From what I have read it should not be sold, seems he is not listening to anyone and wants to sell it for a song anyways because they need the money, I dont know much more about it but I think that unless the NSW public vote in a majority for the power to be privatised, then public it should stay.
Its just common sense really.
 
If it is privatised you will end up working for the shareholders. Shareholders want improvement in THIER bottom line, and in my experience working in the private sector, this will be at a cost to work practise.

Will they pay you more for doing the same job your doing now? Probably not.

Will they keep current staffing levels,if they realise that they can afford to cut corners at no loss to productivity? Probably not

Is it a good idea? Probably not!

I have a feeling that if Morris goes ahead with the idea of privitisation of electricy production in NSW, the party will file a no confidance motion in thier leader and that will spell the end of him
 
If it is privatised you will end up working for the shareholders. Shareholders want improvement in THIER bottom line, and in my experience working in the private sector, this will be at a cost to work practise.

Will they pay you more for doing the same job your doing now? Probably not.

Will they keep current staffing levels,if they realise that they can afford to cut corners at no loss to productivity? Probably not

absolutely.
 
A couple of years back, I read a story in the local paper about a taxi driver who was taking the CEO of Telstra to a conference in Katoomba. The cabbie had Telstra shares, but he was concerned about Telstra removing several payphones in the area. "Those payphones," he was assured, "cost our shareholders thousands of dollars every year". "Oh, well in that case," replied the cabbie, "get rid of them". It didn't matter to either of them that the one phone call made on that phone might be one that saved someone's life. To them, it was about saving money for the shareholders. When saving money for the shareholders becomes more important than providing a service to customers, regardless of how rarely that service might be used, that is when privatisation fails.
 
I hate privatisation, for there are so many examples of it fucking things up for consumers or those who rely on the services.
 
Not to mention the workers.
I work in the private healthcare industry. You dont need to tell me about management and what they will do to the workers for the sake of the shareholders.

Of course shannow you could always become a shareholder in whoever should become the owner and supplier of your product. That way you can have input into the company you work for and a forum at the AGM to raise concerns over workload and safe working practises should you need it.

also, as a shareholder that would mean your boss is working for you.................in a round about way!
 
Of course it doesn't help that the board of directors of a corporation's primary legal obligation is to make money for their shareholders (obviously in theory without breaking any other laws) and they can be held personally accountable if they are seen to have failed in this. It's what they are there for.
 
That's what makes the privatisation of public utilities so problematic. If you go back to my Telstra example from before, the shareholder only cares that a public phone box on a deserted stretch of highway costs more to fix than it brings in from being used, and it is therefore the CEO's job to get rid of it because of the cost to shareholders.

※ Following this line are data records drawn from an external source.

Relaxed surfaces of TaSe2 (P-3m1)

Miller indices refer to the conventional cell with roughly a = 3.5 Å, c = 6.3 Å. A slab's termination, or an adsorbate's site, needn't be the most stable one. Unless it was free, the lattice is the bulk crystal's, which may come from another functional.

A (0001) slab (4 Se and 2 Ta atoms), relaxed in r2SCAN+rVV10:
6
Lattice="3.4848 0 0 -1.7424 3.0179 0 0 0 24.4763" pbc="T T F"
Se 1.742 1.006 7.433
Ta 0 0 9.069
Se 0 2.012 10.699
Se 1.742 1.006 13.777
Ta 0 0 15.407
Se 0 2.012 17.044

As for the customer, who may be stuck on that very stretch of highway with a bung mobile phone (or none at all) and no way to call a cab at 2am in the middle of winter, well they just should have utilised the facility a bit more and it wouldn't have been taken away.
 
If you go back to my Telstra example from before, the shareholder only cares that a public phone box on a deserted stretch of highway costs more to fix than it brings in from being used, and it is therefore the CEO's job to get rid of it because of the cost to shareholders. As for the customer, who may be stuck on that very stretch of highway with a bung mobile phone (or none at all) and no way to call a cab at 2am in the middle of winter, well they just should have utilised the facility a bit more and it wouldn't have been taken away.


And if said phonebox is no longer required, then there is no need for repair man.